In a fact sheet issued on 2 August, Beijing also claimed that Indian soldiers had interrupted road-building activity by the PLA in the Doklam area on 18 June 18 and that India had been informed in advance about its road-building activity in the area. India also brought in bulldozers into the disputed area.
How does this square with the claim that the confrontation with China started over the destruction of two Indian Army bunkers? Security sources who questioned the nature of the confrontation still insisted that there was no road-building activity going on when the stand-off began on 16 June 16.
They said it was quite possible that the Chinese intend to build a road in that area and that often the Chinese strengthen their claim to disputed areas by starting construction activities there. The Indian side, they claimed, perhaps aware of the road-building intention of the Chinese, escalated the issue all the way to Delhi.
“The fact remains that the confrontation began with the local Indian Army patrol complaining of the Chinese destroying their two bunkers,” they said.
The senior army officers in Delhi also believed the road construction theory and instructed the local army unit to prevent any road construction and stay put. Bhutan was taken on board and a full-scale military standoff began. General Bipin Rawat in fact visited both the 17 Mountain Division at Gangtok and the 27 Mountain Division at Kalimpong to boost the morale of his forces and take stock of the ground situation.

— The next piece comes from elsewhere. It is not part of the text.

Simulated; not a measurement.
{"formula": "SrMnC", "space_group": "P4/nmm", "property": "magnetic ground state among collinear orders", "method": {"name": "r²SCAN+rVV10", "program": "dft", "known_error": "On metals of V to Ni other than oxides and halides in our tests, it told rightly whether a magnet has a net moment or is an antiferromagnet in 82 of 96, made strong magnets' net moments 14% too large on average, and gave moments to 13 of 22 that have no magnetic order. Its competing phases and elements may have used any of our builds. Put on one zero, their energies agreed within 0.13 meV per atom in nine of ten, but about one magnetic run in fifty ended in another state."}, "notes": ["The moments are spins alone, and a site's is that within a sphere whose radius is about 0.4 of its atom's shortest bond.", "Plain r²SCAN's moments in the antiferromagnetic metals that we tested were about right where the measured ones are large, but 1 to 2 μB too high where those are about 2 μB or less. Plain r²SCAN also gives moments, small or large, to many metals that have no magnetic order."], "caution": "Some of these results are doubtful; see the notes after them.", "structure": {"origin_choice": 2, "cell": {"a": 3.482, "c": 9.015}, "sites": [["Sr", "2c", 0.25, 0.25, 0.2975], ["Mn", "2a", 0.75, 0.25, 0], ["C", "2c", 0.25, 0.25, 0.8884]], "relaxed_in": "r²SCAN+rVV10", "starting_structure": "a calculated one from the Alexandria database"}, "values": {"magnetic_order": "antiferromagnetic", "kind_of_order_is_decided_in_this_method": true, "net_moment_μB_per_formula_unit": 0.0, "site_moments_μB": {"Mn": [1.94, -1.94], "C": [0.16, -0.16]}, "list_of_orders": [{"order": "the ground state's order (spins opposed in none of the Mn–Mn pairs at 2.46 Å and all at 9.02 Å)", "energy_meV_per_magnetic_atom": -6.6}, {"order": "spins opposed in none of the Mn–Mn pairs at 2.46 Å and half at 9.02 Å", "energy_meV_per_magnetic_atom": -3.6}, {"order": "parallel spins", "energy_meV_per_magnetic_atom": 0}, {"order": "spins opposed in all of the Mn–Mn pairs at 2.46 Å and all at 9.02 Å", "energy_meV_per_magnetic_atom": 95}]}, "ground_state": {"method": "r²SCAN+rVV10", "program": "dft", "energy_above_hull_meV_per_atom": 47}, "notes_on_the_results": {"notes": ["By their coarse meshes of k-points, the list's energies can be several meV off.", "Spins are parallel out to 8.88 Å, and opposed in all of the Mn–Mn pairs at 9.01 Å and in all at 9.35 Å. The spins form alternating (001) layers, 9.0 Å apart.", "This is the lowest state found from 18 collinear starts. The list's distances and energies, per Mn, are from rougher runs with fewer k-points, on the structure relaxed from parallel spins. With the two compared states relaxed and with the full k-points, this state lies 7.9 meV per Mn below parallel spins. The list leaves out further states, from +102 up."]}}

The Chinese, meanwhile, could not fathom why India was over-reacting. The Chinese media went on the offensive; and on the Indian side, security experts exaggerated and overplayed the strategic threat to India from the Chinese road construction activity. A full-scale propaganda war over claims, counter-claims and charges and counter-charges began.
At the end of it, through a “near-simultaneous” withdrawal of forces to pre-June 16 positions, the standoff was resolved. Both sides claimed victory but the Chinese went back only 250 metres while to maintain peace India had to give up patrolling the area where two destroyed bunkers had existed. The Chinese got what they wanted.
Although the military standoff is behind us, perhaps an assessment still needs to be made of the strategic cost-benefit analysis of the confrontation, the nature of information flow, the response and analysis systems within the Indian armed forces and the wisdom of the current crop of Indian Army commanders.